== Task requirements ==
Pick out each line below containing "OMat".

== Source material ==
○ ○ ○ ○ ○ ○ ○

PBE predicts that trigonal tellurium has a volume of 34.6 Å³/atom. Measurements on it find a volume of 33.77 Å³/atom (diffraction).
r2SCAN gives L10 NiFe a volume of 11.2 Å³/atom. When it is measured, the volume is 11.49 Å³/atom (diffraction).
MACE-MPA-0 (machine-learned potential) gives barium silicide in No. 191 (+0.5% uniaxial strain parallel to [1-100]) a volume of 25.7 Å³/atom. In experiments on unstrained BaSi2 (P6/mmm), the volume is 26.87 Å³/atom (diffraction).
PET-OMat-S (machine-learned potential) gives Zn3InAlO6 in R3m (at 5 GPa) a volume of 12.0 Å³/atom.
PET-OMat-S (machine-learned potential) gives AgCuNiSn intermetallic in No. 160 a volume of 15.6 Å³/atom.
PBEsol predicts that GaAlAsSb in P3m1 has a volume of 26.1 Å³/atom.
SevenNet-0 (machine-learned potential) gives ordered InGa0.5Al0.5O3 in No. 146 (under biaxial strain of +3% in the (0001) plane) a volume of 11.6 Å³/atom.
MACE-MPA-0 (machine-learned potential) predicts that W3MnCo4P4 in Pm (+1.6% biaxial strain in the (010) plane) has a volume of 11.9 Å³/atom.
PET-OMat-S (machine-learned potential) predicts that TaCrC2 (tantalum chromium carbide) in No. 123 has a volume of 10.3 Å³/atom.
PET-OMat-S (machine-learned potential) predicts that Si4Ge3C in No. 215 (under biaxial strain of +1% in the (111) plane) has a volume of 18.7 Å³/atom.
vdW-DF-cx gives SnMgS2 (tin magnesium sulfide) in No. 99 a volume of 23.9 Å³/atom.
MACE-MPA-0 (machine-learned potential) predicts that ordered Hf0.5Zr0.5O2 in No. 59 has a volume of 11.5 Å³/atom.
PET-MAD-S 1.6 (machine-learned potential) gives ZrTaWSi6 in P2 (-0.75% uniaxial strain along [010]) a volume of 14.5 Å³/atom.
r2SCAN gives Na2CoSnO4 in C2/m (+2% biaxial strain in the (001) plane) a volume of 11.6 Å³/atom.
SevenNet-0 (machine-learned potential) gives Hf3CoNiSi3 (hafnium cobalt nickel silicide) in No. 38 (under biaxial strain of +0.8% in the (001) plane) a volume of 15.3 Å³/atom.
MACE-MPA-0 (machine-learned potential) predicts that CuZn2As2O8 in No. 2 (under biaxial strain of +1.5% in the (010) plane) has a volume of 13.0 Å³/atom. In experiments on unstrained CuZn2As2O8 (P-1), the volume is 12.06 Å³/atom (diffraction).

○ ○ ○ ○ ○ ○ ○

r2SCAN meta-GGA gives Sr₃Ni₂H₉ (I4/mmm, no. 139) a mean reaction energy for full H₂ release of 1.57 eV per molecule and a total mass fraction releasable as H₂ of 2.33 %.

○ ○ ○ ○ ○ ○ ○

== Response for this exercise ==
PET-OMat-S (machine-learned potential) gives Zn3InAlO6 in R3m (at 5 GPa) a volume of 12.0 Å³/atom.
PET-OMat-S (machine-learned potential) gives AgCuNiSn intermetallic in No. 160 a volume of 15.6 Å³/atom.
PET-OMat-S (machine-learned potential) predicts that TaCrC2 (tantalum chromium carbide) in No. 123 has a volume of 10.3 Å³/atom.
PET-OMat-S (machine-learned potential) predicts that Si4Ge3C in No. 215 (under biaxial strain of +1% in the (111) plane) has a volume of 18.7 Å³/atom.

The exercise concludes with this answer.